Currently, in NWT communities, the only way to get hold of emergency services by phone is to dial the local prefix, followed by "1-1-1-1" for police and "2-2-2-2" for fire or ambulance.
The urgency to develop a 911 system led to at least two studies on the matter and much hand-wringing at the municipal and territorial government level, yet implementation has been tediously slow. Finally, after deciding 911 would be implemented simultaneously in all 33 communities, the Department of Municipal and Community Affairs gave it the green light – for June 30 of this year.

Alas, the department is now telling the legislative assembly’s Standing Committee on Government Operations that it may not be able to meet the "go-live date."
Northerners will surely understand the need to get it right, and of late, much work has been done to ensure all telecommunications companies and all NWT communities are ready to deliver the service; that all 11 official languages can be accommodated during emergency calls; and that spot devices and satellite phones are encouraged for people living and working in "dead zones" where cell phones don’t work.
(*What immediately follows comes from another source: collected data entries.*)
Relaxed structures: Sr0.5Pb0.5SnO3/Ba0.5Sr0.5Zr0.75Sn0.25O3 on SrHf0.75Ti0.25O3(001)

Each layer is strained to the substrate's lattice, and an alloy is one ordered cell. In a superlattice, the layers' middles were held while the interfaces relaxed.

Bulk Sr0.5Pb0.5SnO3, strained in its (001) plane, started from a⁻a⁻c⁺ tilts (Sr0.5Pb0.5SnO3), relaxed in r2SCAN:
{"group": "P2_1/m", "cell": {"a": 5.716, "b": 8.15, "c": 5.716, "beta": 90.0}, "sites": [["O", "2e", 0.0634, 0.75, 0.0124], ["O", "2e", 0.4365, 0.75, 0.5061], ["O", "4f", 0.2211, 0.0379, 0.2787], ["O", "4f", 0.287, 0.0291, 0.7862], ["Pb", "2e", 0.005, 0.25, 0.5174], ["Sn", "2a", 0, 0, 0], ["Sn", "2d", 0.5, 0, 0.5], ["Sr", "2e", 0.4951, 0.25, 0.0235]]}

Bulk Sr0.5Pb0.5SnO3, strained in its (001) plane, started from a⁻a⁻c⁻ tilts (Sr0.5Pb0.5SnO3), relaxed in r2SCAN:
{"group": "P2/c", "cell": {"a": 5.716, "b": 5.716, "c": 8.187, "beta": 90.54}, "sites": [["O", "2e", 0, 0.046, 0.25], ["O", "2f", 0.5, 0.4505, 0.25], ["O", "4g", 0.2054, 0.2951, 0.519], ["O", "4g", 0.2885, 0.2115, 0.9783], ["Pb", "2f", 0.5, 0.0093, 0.25], ["Sn", "2a", 0, 0, 0], ["Sn", "2b", 0.5, 0.5, 0], ["Sr", "2e", 0, 0.497, 0.25]]}

A superlattice of the two layers (5 Ba, 72 O, 6 Pb, 16 Sn, 13 Sr and 8 Zr atoms), relaxed in r2SCAN:
120
Lattice="5.716 0 0 0 5.716 0 0.0056 -0.0048 49.7679" pbc="T T T"
Zr 5.71 0.014 0.024
Sn 2.876 2.89 0.047
O 4.073 1.245 0.119
O 4.534 4.045 0.275
Ba 2.861 0.002 2.127
O 0.106 0.058 2.132
O 2.658 2.861 2.137
Sr 0.025 2.828 2.177
O 4.487 1.666 4.183
Sn 2.843 2.858 4.238
O 4.09 4.454 4.177
Zr 0.003 5.715 4.238
O 1.621 1.25 4.298
O 1.195 4.04 4.307
Sr 5.698 2.842 6.338
O 2.908 2.861 6.343
Ba 2.86 5.707 6.327
O 5.682 0.016 6.351
O 4.003 1.142 8.465
O 1.109 1.749 8.465
Zr 2.86 2.856 8.466
O 4.611 3.963 8.466
O 1.717 4.57 8.466
Zr 0.002 5.714 8.466
O 0.002 -0.001 10.584
Sr 0.002 2.855 10.6
O 2.861 2.855 10.592
Ba 2.861 5.714 10.605
O 1.637 1.242 12.699
O 4.518 1.678 12.699
Sn 2.861 2.855 12.699
O 1.204 4.033 12.698
O 4.085 4.469 12.698
Zr 0.003 5.713 12.699
Sr 0.004 2.855 14.797
O 2.862 2.855 14.805
O 0.004 5.712 14.813
Ba 2.861 5.713 14.792
Zr 0.008 0.003 16.937
O 1.102 1.756 16.906
Zr 2.853 2.86 16.934
O 1.718 4.576 16.915
O 4.011 1.155 16.959
O 4.598 3.976 16.96
Sr 0.029 2.888 19.049
Ba 2.865 0.011 19.09
O 2.753 2.853 19.066
O 0.07 5.69 19.063
O 4.56 1.71 21.033
O 4.052 4.512 21.136
Zr 0.003 0.007 21.182
Sn 2.878 2.856 21.171
O 1.212 4.03 21.25
O 1.687 1.207 21.328
O 3.123 2.824 23.243
Sr 5.704 2.891 23.218
Sr 2.897 0.014 23.265
O 5.5 5.681 23.26
O 1.199 1.638 25.045
O 1.672 4.494 25.08
Sn 2.853 2.821 25.281
Sn 0.019 5.697 25.299
O 4.031 1.143 25.461
O 4.517 4.034 25.48
O 0.336 0.03 27.338
Pb 0.016 2.753 27.308
O 2.523 2.885 27.332
Sr 2.888 5.557 27.336
O 4.465 4.099 29.081
O 4.06 1.188 29.156
Sn 2.869 2.843 29.381
Sn 5.714 5.703 29.384
O 1.649 4.485 29.607
O 1.257 1.589 29.669
Sr 2.833 0.124 31.421
O 3.222 2.814 31.424
Pb 0.032 2.952 31.418
O 5.365 5.633 31.426
O 1.27 1.588 33.159
O 1.646 4.489 33.231
Sn 2.864 2.853 33.468
Sn 0.006 5.711 33.468
O 4.081 1.217 33.705
O 4.458 4.118 33.777
O 0.368 0.066 35.506
Pb 5.693 2.754 35.506
O 2.501 2.888 35.506
Sr 2.891 5.577 35.506
O 4.458 4.118 37.234
O 4.081 1.217 37.306
Sn 2.864 2.853 37.543
Sn 0.006 5.711 37.543
O 1.646 4.489 37.78
O 1.27 1.588 37.852
Sr 2.836 0.13 39.581
O 3.227 2.819 39.581
Pb 0.034 2.953 39.581
O 5.359 5.64 39.581
O 1.268 1.592 41.31
O 1.647 4.492 41.386
Sn 5.72 -0.003 41.614
Sn 2.866 2.854 41.617
O 4.078 1.215 41.849
O 4.459 4.119 41.927
O 0.358 0.074 43.65
Pb 5.703 2.758 43.657
O 2.509 2.883 43.655
Sr 2.892 5.581 43.657
O 4.485 4.093 45.41
O 4.064 1.202 45.493
Sn 0.014 -0.002 45.682
Sn 2.856 2.858 45.696
O 1.677 4.521 45.894
O 1.256 1.607 45.998
Sr 2.851 0.136 47.717
O 3.2 2.861 47.737
O 5.433 5.627 47.714
Pb 5.687 2.961 47.76
O 1.701 4.53 49.644
O 1.254 1.662 49.673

But we will remind the GNWT, yet again, that a partially implemented 911 service in some communities is better than having no 911 service at all. The government has stubbornly insisted the emergency phone service be rolled out in all communities in the territory at the same time, even though this has greatly delayed implementation in larger centres, such as Inuvik, Fort Smith, Fort Simpson and Yellowknife, that had greater capacity to roll it out.

This one-for-all attitude has bordered on negligence, even while it has increasingly become apparent the territory cannot afford to wait.
With a growing tourism industry and an ever-transient influx of workers coming to the territory, lives are being put at risk the longer the NWT goes without 911 service.

People simply do not realize the NWT doesn’t have one when an emergency arises. This was illustrated just three years ago when a Good Samaritan had to drive to the Yellowknife fire hall to report a major fire at a carpeting store. He didn’t know the number.

We surely hope any delay in implementing 911 this year is a short one.